Scott carefully prepares her audience for the “realness” of her piece, by telling her audience that “this is for grown folks” as she begins her narrative about a Similac-blessed (shout to Black Sheep) honey whose “big ole legs, big ole thighs, big ole hips, big ole ass, big ole tits” betray her youth — she’s 14. Scott informs the audience that, “she so big, won’t nobody even try to reach her mind”. Scott’s piece speaks to the ways that black female physicality is often reduced to a “thing” to be named and tamed in the process objectifying black woman and their sexualities. Within “ghetto publics” like those described in Scott’s poem it is black masculine privilege (and the black men who embrace it) that has the power to “name” black women — “Hear them all them ooohs and ahhhs slips as she licks her lips / They want to fuck her / They want to rub their dicks on her precious clitoris / They want to watch them big ole titties settle and part a bit / They want to talk about it tell it spread it relive the conquest how they beat on that ass and how they knocked that shit.” Along with the naming of these “bodies”, comes the silencing of their voices as Scott observes that “They like her quiet and eager, sweet and meager” often telling the young girl “shhh, don’t you complain about my other women, just drop that big thick ass on my stiffness . . . lift it, yeah girl lift it, lift it baby, drop it again, cause I ain’t your tribesman no more. I ain’t your friend. . . .”

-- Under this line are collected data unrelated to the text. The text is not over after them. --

{"formula": "cubic MgMo2O4", "sg": "Fd-3m", "xc": "r2SCAN+DMFT at 600 K, paramagnetic", "DMFT band gap in the paramagnetic phase [eV]": 0.0}
{"formula": "orthorhombic Ba3FeSbO7", "sg": "Cmcm", "case": "double counting: following, bands: pbesol, kelvin: 600", "xc": "PBEsol+DMFT at 600 K, paramagnetic", "DMFT band gap in the paramagnetic phase [eV]": 3.07, "largest long-time local moment (z component, paramagnetic DMFT) [μ_B]": 4.71, "largest equal-time local moment along one axis in DMFT [μ_B]": 4.74}
{"formula": "monoclinic MnSn(PO4)2", "sg": "C2/m", "case": "double counting: following, bands: pbesol, kelvin: 600", "xc": "PBEsol+DMFT at 600 K, paramagnetic", "DMFT band gap in the paramagnetic phase [eV]": 3.46, "largest long-time local moment (z component, paramagnetic DMFT) [μ_B]": 4.87, "largest equal-time local moment along one axis in DMFT [μ_B]": 4.88}
{"formula": "monoclinic MgMnF5", "sg": "C2/c", "case": "double counting: following, bands: pbesol, kelvin: 600", "xc": "PBEsol+DMFT at 600 K, paramagnetic", "DMFT band gap in the paramagnetic phase [eV]": 2.86, "largest long-time local moment (z component, paramagnetic DMFT) [μ_B]": 3.91, "largest equal-time local moment along one axis in DMFT [μ_B]": 3.96}
{"formula": "MgNi4O8", "sg": "R-3m", "case": "double counting: following, bands: r2scan, kelvin: 600", "xc": "r2SCAN+DMFT at 600 K, paramagnetic", "DMFT band gap in the paramagnetic phase [eV]": 1.34, "largest long-time local moment (z component, paramagnetic DMFT) [μ_B]": 1.85, "largest equal-time local moment along one axis in DMFT [μ_B]": 1.90}
{"formula": "cubic Sc3VO6", "sg": "Ia-3", "case": "double counting: following, bands: r2scan, kelvin: 600", "xc": "r2SCAN+DMFT at 600 K, paramagnetic", "DMFT band gap in the paramagnetic phase [eV]": 1.6, "largest long-time local moment (z component, paramagnetic DMFT) [μ_B]": 1.95, "largest equal-time local moment along one axis in DMFT [μ_B]": 2.13}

Calculated properties

When KLaCdF6 [P-6, No. 174] is calculated with HSE06, the cell parameter a is 6.277 angstrom, the lattice constant c is 3.776 angstrom, the crystal density is 5.213 g/cm³, the mean NN distance is 2.394 angstrom and the mean bond length at the K site for 3-fold coordination is 2.503 angstrom. When a Sc2V2O7(010) slab [C2/m, No. 12] (13.3 Å film) is calculated with HISS, the total magnetic moment per atom is 0.18 Bohr magnetons per atom.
Compound	Symmetry	Method	Result	experimental value
HfO2 (hafnium oxide)	No. 139	r²SCAN	ρ 5.39 g/cm³; ΔE vs. competing phases 223 meV per atom; cohesive energy (E_coh) 7.59 eV per atom	HfO2 (phase not stated): cohesive energy = 7.98 eV per atom (atomization enthalpy at 298 K, from measured heats, thermochemical cycle); HfO2 (tetragonal, P42/nmc): density = 10.01 g/cm³
ZrMn3FePt5	Pm	r²SCAN	ρ 13.98 g/cm³; cohesive energy (E_coh) 5.57 eV per atom; electronic DOS g(EF) 0.305 per eV per atom	-
Eu4Cl7F	Pmn21	r2SCAN+rVV10	ρ 5.25 g/cm³; ΔE vs. competing phases 32 meV per atom; cohesive energy (E_coh) 4.63 eV per atom	-
NaMgH3 (sodium magnesium hydride)	No. 62	r²SCAN	ρ 1.52 g/cm³; ΔE vs. competing phases -23 meV per atom; cohesive energy (E_coh) 2.26 eV per atom	-
YOs4B4	No. 137	r²SCAN	ρ 13.89 g/cm³; ΔE vs. competing phases 112 meV per atom; cohesive energy (E_coh) 7.13 eV per atom; electronic DOS g(EF) 0.45 per eV per atom	-
MnThO	No. 129	r2SCAN+rVV10	ρ 8.29 g/cm³; cohesive energy (E_coh) 6.02 eV per atom; electronic DOS g(EF) 0.413 per eV per atom	-
Sc2TeO6 (scandium tellurate)	No. 136	r²SCAN	ρ 4.90 g/cm³; ΔE vs. competing phases 11 meV per atom; cohesive energy (E_coh) 5.73 eV per atom	-
ScCrBr6	P-31c	r2SCAN+rVV10	ρ 4.21 g/cm³; ΔE vs. competing phases 12 meV per atom; cohesive energy (E_coh) 3.61 eV per atom	-
Cu2MgMn3O8	No. 166	GGA-PBE	ρ 5.12 g/cm³; cohesive energy (E_coh) 4.82 eV per atom	-
TlF (thallium fluoride)	No. 225	GGA-PBE	ρ 8.06 g/cm³; ΔE vs. competing phases 36 meV per atom; cohesive energy (E_coh) 3.28 eV per atom	TlF (Pbcm): cohesive energy = 582 kJ/mol (heats of formation); TlF (α): density = 8.36 g/cm³
SmZnSb2	P4/nmm	r²SCAN	ρ 7.55 g/cm³; ΔE vs. competing phases 112 meV per atom; electronic DOS g(EF) 0.43 per eV per atom	-
SrZnF4	I41/a	r²SCAN	ρ 4.41 g/cm³; ΔE vs. competing phases 17 meV per atom; cohesive energy (E_coh) 4.53 eV per atom	-
MoMn3B4	Pm	r²SCAN	ρ 6.97 g/cm³; ΔE vs. competing phases 24 meV per atom; cohesive energy (E_coh) 5.47 eV per atom; electronic DOS g(EF) 0.24 per eV per atom	-
alpha-PbO2-type germanium dioxide	-	r²SCAN	ρ 6.35 g/cm³; ΔE vs. competing phases 36 meV per atom; cohesive energy (E_coh) 4.97 eV per atom	GeO2 (phase not stated): cohesive energy = 340.9 kcal/mol (atomization energy per formula unit); GeO2 (rutile, P42/mnm): density = 6.2777 g/cm³ (298 K, X-ray density)
Gd2Y4O9	C2/m	GGA-PBE	ρ 6.33 g/cm³; ΔE vs. competing phases 45 meV per atom; cohesive energy (E_coh) 6.98 eV per atom	-
Eu2Sc2O5	No. 46	r²SCAN	ρ 5.97 g/cm³; ΔE vs. competing phases 67 meV per atom; cohesive energy (E_coh) 6.41 eV per atom	-
RbNbCl3	No. 187	r2SCAN+rVV10	ρ 3.70 g/cm³; ΔE vs. competing phases 131 meV per atom; cohesive energy (E_coh) 4.04 eV per atom	-
CrRhO3	No. 161	GGA-PBE	ρ 6.52 g/cm³; ΔE vs. competing phases 67 meV per atom; cohesive energy (E_coh) 5.16 eV per atom	-
Cs2O (cesium oxide)	No. 225	r2SCAN+rVV10	ρ 5.20 g/cm³; ΔE vs. competing phases 62 meV per atom; cohesive energy (E_coh) 2.60 eV per atom	Cs2O (CdI2 type): cohesive energy = 173 kcal/mol, or 2.501 eV per atom; Cs2O (R-3m): density = 4.65 g/cm³
RbCrCl3	No. 140	r2SCAN+U+rVV10	ρ 3.27 g/cm³; electronic DOS g(EF) 0.028 per eV per atom	-
Rb3NaHf2S6	C2/m	r²SCAN	ρ 4.55 g/cm³; cohesive energy (E_coh) 4.52 eV per atom	-
RbPd4As2	R-3m	r²SCAN	ρ 7.27 g/cm³; cohesive energy (E_coh) 3.63 eV per atom; electronic DOS g(EF) 0.754 per eV per atom	-
MgCO3	R32	optB86b-vdW	ρ 2.86 g/cm³	MgCO3 (R-3c): density = 2958 kg/m³ (293 K)
KZnAs	P-6m2	r²SCAN	ρ 3.76 g/cm³; ΔE vs. competing phases 9 meV per atom; cohesive energy (E_coh) 2.33 eV per atom	-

With r2SCAN+rVV10, we obtain for the band of the twist of CH2 bonded to C and Si (mixed with the rock of CH3 bonded to C; the higher in wavenumber of 2 such; one mode per cell) at the reacting site after the step O-H* + Si(nPr)Cl3 → O-Si(nPr)Cl2* + HCl on amorphous SiO2 with 4.1 OH per nm² (1.5 nm² cell) (remark: not checked against measurements; one small patch, and a learned potential made the glass; the product may have lower forms) an infrared intensity I<sub>⊥</sub> (per cell, field perpendicular to the surface plane) of 0.0 km/mol. Calculations on the band of the antisymmetric deformation of CH3 bonded to N (the higher in wavenumber of 2 such; one mode per cell) at the reacting site after the step Si-H* + Hf(NEtMe)4 → Si-NEtMe* + HfH(NEtMe)3 on Si(100)-(2×1), with one H on each dimer atom (1.2 nm² cell) with GGA-PBEsol (remark: not checked against measurements; the product may have lower forms) yield an infrared intensity I<sub>⊥</sub> (per cell, field perpendicular to the surface plane) of 0.0 km/mol.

Calculations on the aqueous cleavage of the Ge-O bond of Ge(OH)3-OH by H2O2 (keeping its O-O bond) (3 extra explicit H2O, [etchant] = 1 M, associative pathway) with r²SCAN-D4/SMD//B3LYP-D4 (remark: this method missed its lab check; in ωB97M-V/SMD it lies below a neighboring minimum, so is no barrier from that side) yield a Gibbs energy ΔG of transition state 2 (transfer of hydrogen) relative to the infinitely separated reactants at 25 °C of 28.2 kJ mol⁻¹.

Calculations on Si–N bond cleavage in Si(NH$_2$)$_3$-NH$_2$ (a silicon nitride cluster model) by OH⁻ with N(CH$_3$)$_4$⁺ in aqueous solution (associative reaction path, 1 M etchant as a preformed complex, 3 added explicit waters) with PBE0-D3(BJ)/SMD//B3LYP-D4 (remark: this method missed its lab check; in ωB97M-V/SMD it lies below a neighboring minimum, so is no barrier from that side) yield a Gibbs energy ΔG of transition state 2 (transfer of hydrogen) relative to the infinitely separated reactants at 25 °C of 35.1 kJ mol⁻¹.

Calculations on the aqueous cleavage of the Si-Br bond of SiH3-Br by HF2⁻ (3 further explicit waters, etchant at 1 mol/L, associative path) with ωB97M-V/C-PCM//B3LYP-D4 (remark: this method missed its lab check; no saddle was found, so a constrained structure stands in for it) yield a ΔG‡(TS2) with respect to the separated reactants for Si–Br bond scission at 25 °C of -35.5 kJ mol⁻¹.

Calculations on the combined attack of HF(aq) and H$_3$O⁺(aq) that cleaves the Si–N bond in silicon nitride modeled as the cluster Si(NHSiH$_3$)$_2$(NH$_2$)-NH$_2$ (associative reaction path, 1 M etchant as a preformed complex, 3 added explicit waters) with r²SCAN-D4/SMD//B3LYP-D4 (remark: this method missed its lab check; in ωB97M-V/SMD it lies below a neighboring minimum, so is no barrier from that side) yield a Gibbs free energy of TS2 (2 H transfers) relative to the separated reactants at 25 °C of -68.8 kJ mol⁻¹.

With DLPNO-CCSD(T)/CBS//B3LYP-D4 plus ωB97M-V/SMD solvation, we obtain for the aqueous cleavage of the Si-O bond of Si(CH3)(OH)2-OH (a cluster model of a low-k organosilicate) by HF (3 further explicit waters, etchant at 1 mol/L, associative path) (remark: this method missed its lab check; in ωB97M-V/SMD it lies below a neighboring minimum, so is no barrier from that side) a Gibbs free energy of TS2 (2 H transfers) relative to the separated reactants at 25 °C of 73.6 kJ mol⁻¹ and a free energy at 25 °C of the third activated complex (cleavage of the Si-O bond) with the separated reactants taken as zero of 26.5 kJ mol⁻¹.

With ωB97M-V/SMD//B3LYP-D4, we obtain for neutral Ge–Si bond hydrolysis in GeH(OH)$_2$–SiH$_3$ (SiGe cluster model) in water (pure water, 3 explicit water molecules added, direct reaction, no adduct formed) (remark: this method missed its lab check; in ωB97M-V/SMD it lies below a neighboring minimum, so is no barrier from that side) a Gibbs free energy of TS2 (2 H transfers) relative to the separated reactants at 25 °C of 156.0 kJ mol⁻¹.

Calculations on Si–O bond cleavage in Si(OSiH$_3$)$_2$F-OSiH$_3$ (SiO$_2$ cluster model) by HF with H$_3$PO$_4$ in aqueous solution (associative reaction path, 1 M etchant as a preformed complex, 3 added explicit waters) with PBE0-D3(BJ)/SMD//B3LYP-D4 (remark: this method missed its lab check; in ωB97M-V/SMD it lies below a neighboring minimum, so is no barrier from that side) yield a Gibbs energy ΔG of transition state 2 (transfer of hydrogen) relative to the infinitely separated reactants at 25 °C of 47.4 kJ mol⁻¹.

With ωB97M-V/C-PCM//B3LYP-D4, we obtain for the aqueous cleavage of the Si-N bond of Si(NH2)(OH)2-N(SiH3)2 (a cluster model of silicon nitride) by acid hydrolysis with H3O⁺ (3 further explicit waters, etchant at 1 mol/L, associative path) (remark: this method missed its lab check; in ωB97M-V/SMD it lies below a neighboring minimum, so is no barrier from that side) a Gibbs energy ΔG of transition state 2 (transfer of hydrogen) relative to the infinitely separated reactants at 25 °C of 6.7 kJ mol⁻¹.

Scott suggests that the young girl’s inability to challenge and counter her sexual objectification is the natural product a generation of young black girls who have been “been degraded, exploited, not celebrated, saturated with self-hatred / ‘Cause every time she turn on TV, what does she see? / Big ole booty, and it ain’t got nothing to do with the song / Thus her definition of beauty.” Taking on the role of the ghetto-griot (itself a role often assigned to black men), Scott moans “Oh, Lord, Oh Lord, Oh Lord, let her recognize the magnificence you’ve created — lift her, lift her, lift her, lift her. Let her be elevated. . . .” The lyric at once references the “lifting as we climb” theme that was the foundation of the Black Women’s Club Movement of the late 19th and early 20th centuries and the social pedestal in from where white feminine beauty standards are projected as the most desired. Like the stunning Chris Robinson directed video for Alicia Key’s “A Woman’s Worth”, Scott’s “Thickness” is an effort aimed at countering the sexist, misogynistic, and racist narratives about black women that often go unchallenged within various black publics, including entities such as BET that willingly trade in the distortion of black feminine identity with programs like Cita’s World (she the noted cyber-hoochie host) and Oh Drama.

With Experience: Jill Scott 826+, Scott presents a fuller sense of her artistry and her passions. In an industry that is seemingly fixated on youth and some of youth culture’s attendant banalities — as if banging grooves from Pink or Gwen Stefani and No Doubt is really all that more serious than being a “slave” to Britney — Scott steps up with some “grown woman” music that is sure to further solidify her position as one of the most accomplished purveyors of what Sista Stone calls “Real Soul Music”.